Ta-Nehisi Coates - Ta-Nehisi Coates is a senior editor for The Atlantic, where he writes about culture, politics, and social issues for TheAtlantic.com and the magazine. He is the author of the memoir The Beautiful Struggle. More

Born in 1975, the product of two beautiful parents. Raised in West Baltimore—not quite The Wire, but sometimes ill all the same. Studied at the Mecca for some years in the mid-’90s. Emerged with a purpose, if not a degree. Slowly migrated up the East Coast with a baby and my beloved, until I reached the shores of Harlem. Wrote some stuff along the way.

Rihanna

By Ta-Nehisi Coates
Nov 5 2009, 10:00 AM ET Comment

You know I just watched her on GMA, and she came off really well. I don't mean like she "made you feel sorry for her" well, just sharp and really honest about why she went back.

I've talked some about this case, and the broader issues it raised. I feel a little stupid about doing that now. In one post I used nationalism to explain why I tended to focus on agency and responsibility. But what I missed is how community works in the notion of responsibility. Abuse, from what I know, often works in concert with isolation and shame. The slave may be ashamed. The oppressed black person may be ashamed--but he isn't isolated from other slaves or other oppressed black people. Moreover he isn't surrounded by other apparently free and unsegregated black people. In other words there's a community of oppressed people.

How do you have responsibility without community? Perhaps, you can, but I can't really imagine it for myself. What so often keeps me in line, and has kept me in line over the years, is not my own expectations, but the expectations of family and friends. These are people who are, for all intents and purposes, like me. In some cases they're carrying burdens that I didn't.

My Dad grew up dirt poor in West Philly. My Mom grew up in the projects of West Baltimore. Out of my father's seven kids, five of them grew up in single parent homes. Out of those five, three of them grew up, for some period, in the projects. But six out of seven of them graduated from college. (I'm the seventh. I'll tell you about shame.) The point is that I've been surrounded by people who were "like me" or, in the eyes of society, "worse off then me" and they achieved. That community empowered me and allowed me to exercise what I so now arrogantly claim to be "individual agency." If my Mom, raised in the projects can do it, if my Pops, who lived on a pick-up truck after his father was evicted, can do it, then I better make it happen. But what am I without those expectations? Without that community?
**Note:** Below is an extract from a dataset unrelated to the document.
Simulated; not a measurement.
{"formula": "Sr2RuO4", "space_group": "I4/mmm", "property": "shifts of the vibrations at Γ with pressure", "method": {"name": "harmonic modes at Γ, from force constants by displacements in r²SCAN, in cells with 2% less and more volume, with the shape and atoms relaxed, in the same magnetic order", "program": "The DFT code, with our own scripts for the modes and their slopes", "known_error": "In our only test on a metal, Sb, the slope was nearly twice the measured one, while in 14 insulators without moments, half of 62 measured slopes, all under 10 cm⁻¹ per GPa, were met within 0.4."}, "notes": ["A Grüneisen parameter is −d ln ν/d ln V, and a slope is that times the frequency over the bulk modulus, both at zero pressure and 0 K.", "In our tests, two codes' Grüneisen parameters differed by up to 0.15 for lines above 170 cm⁻¹, and mostly by up to 0.4 for those from 90 to 150, and none under 90 was compared. For a line near 90 cm⁻¹ that pressure softens fast, they were −5.9 and −4.4.", "The k-points can move a metal's low modes far: in our tests a denser mesh raised one by half in one metal, and made a large imaginary one real in another.", "Wavevectors q are in the reciprocal axes of the conventional cell.", "The remaining notes are on the crystal's structure and ground state.", "Without a U, r²SCAN can turn an insulating oxide or halide with moments into a metal.", "r²SCAN can give a metal moments that are too large, or that the real one lacks, and can choose the wrong order."], "caution": "Some of these results are doubtful; see the notes after them.", "structure": {"cell": {"a": 3.89, "c": 12.691}, "sites": [["Sr", "4e", 0, 0, 0.3538], ["Ru", "2a", 0, 0, 0], ["O", "4c", 0, 0.5, 0], ["O", "4e", 0, 0, 0.1618]], "relaxed_in": "r²SCAN", "starting_structure": "a measured one from the Crystallography Open Database"}, "values": {"highest_mode_slope_cm-1_per_GPa": 11.0, "highest_mode_gruneisen_parameter": 2.54, "least_gruneisen_parameter_of_modes_from_50_cm-1": 0.67, "modes": [{"frequency_cm-1": 111, "symmetry": "Eg", "allowed_in": "Raman", "gruneisen_parameter": 2.7, "slope_cm-1_per_GPa": 2.0, "kinetic_energy_and_motion": "Sr 100%"}, {"frequency_cm-1": 190, "symmetry": "A2u", "allowed_in": "infrared", "gruneisen_parameter": 2.82, "slope_cm-1_per_GPa": 3.7, "kinetic_energy_and_motion": "Sr 48%, Ru 37%, O 15%"}, {"frequency_cm-1": 198, "symmetry": "A1g", "allowed_in": "Raman", "gruneisen_parameter": 2.32, "slope_cm-1_per_GPa": 3.1, "kinetic_energy_and_motion": "Sr 100%"}, {"frequency_cm-1": 235, "symmetry": "Eg", "allowed_in": "Raman", "gruneisen_parameter": 1.01, "slope_cm-1_per_GPa": 1.6, "kinetic_energy_and_motion": "O 100%"}, {"frequency_cm-1": 252, "symmetry": "Eu", "allowed_in": "infrared", "gruneisen_parameter": 1.45, "slope_cm-1_per_GPa": 2.5, "kinetic_energy_and_motion": "O 98%"}, {"frequency_cm-1": 302, "symmetry": "Eu", "allowed_in": "infrared", "gruneisen_parameter": 0.95, "slope_cm-1_per_GPa": 2.0, "kinetic_energy_and_motion": "O 73%, Ru 27%"}, {"frequency_cm-1": 361, "symmetry": "A2u", "allowed_in": "infrared", "gruneisen_parameter": 0.67, "slope_cm-1_per_GPa": 1.7, "kinetic_energy_and_motion": "O 72%, Ru 28%"}, {"frequency_cm-1": 453, "symmetry": "A2u", "allowed_in": "infrared", "gruneisen_parameter": 2.3, "slope_cm-1_per_GPa": 7.2, "kinetic_energy_and_motion": "O 94%; stretches Ru–O"}, {"frequency_cm-1": 554, "symmetry": "A1g", "allowed_in": "Raman", "gruneisen_parameter": 1.55, "slope_cm-1_per_GPa": 5.9, "kinetic_energy_and_motion": "O 100%; stretches Ru–O"}, {"frequency_cm-1": 631, "symmetry": "Eu", "allowed_in": "infrared", "gruneisen_parameter": 2.54, "slope_cm-1_per_GPa": 11.0, "kinetic_energy_and_motion": "O 91%; stretches Ru–O"}], "other_modes_as_cm-1_and_gruneisen_parameter": [[133, 2.5], [288, 1.08]], "bulk_modulus_GPa": 145, "percent_change_of_axes_for_1_percent_of_volume": {"a": 0.31, "c": 0.39}}, "ground_state": {"method": "r²SCAN", "program": "dft", "energy_above_hull_meV_per_atom": 0, "magnetic_order": "ferromagnetic", "kind_of_order_is_decided_in_this_method": false}, "notes_on_the_results": {"notes": ["If it's really a metal, free electrons largely hide the infrared lines.", "Its harmonic spectrum, by frozen waves, has a mode of 124i cm⁻¹ at q = (1/2, 1/2, 0), so the crystal may distort at 0 K, and all of this is for the undistorted structure. r²SCAN can invent an imaginary mode in a magnetic metal: in our test it gave a stable ferromagnet (hcp Co) a large one, in two programs.", "The remaining notes are on the crystal's structure and ground state.", "The magnetic order is undecided, since the lowest states are too close to rank with confidence.", "The Ru ions lie on a symmetry axis and, by a rough count from the net moment, may have their d level partly filled, and no run started from a Jahn–Teller distortion that alternates from ion to ion. So r²SCAN could have missed a gap that needs such a distortion, or an order of the orbitals or charges.", "The ground state leaves out spin–orbit coupling, which is strong on Ru, and can change or remove the moments, and with them the order and any gap."]}, "run_times": {"this_property": ["r²SCAN relaxation in a fixed cell, 5 runs (7 atoms, 972 k-points, spin-polarised): from 23 s to 2.1 min (both of those: 5 steps) on 16 vCPUs, summing to 4.5 min.", "r²SCAN finite-difference Γ-point phonons with their ground state, 3 runs (7 atoms, 972 k-points, spin-polarised): 2.6 to 4.2 min each on 16 vCPUs, summing to 11 min.", "Together these used 4.1 vCPU-hours."]}}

Watching Rihanna actually talk about being ashamed and going back, it became clear to me that for the abused, women, as a whole, are probably not the empowering community, other abuse victims are. And through shame, abused women are cut off from that community, and often from any community, and sucked into a world orchestrated by the abuser. Put differently, it's very hard to be a nationalist when you are isolated from other co-nationals. Individual agency isn't very individual at all. It depends on the village.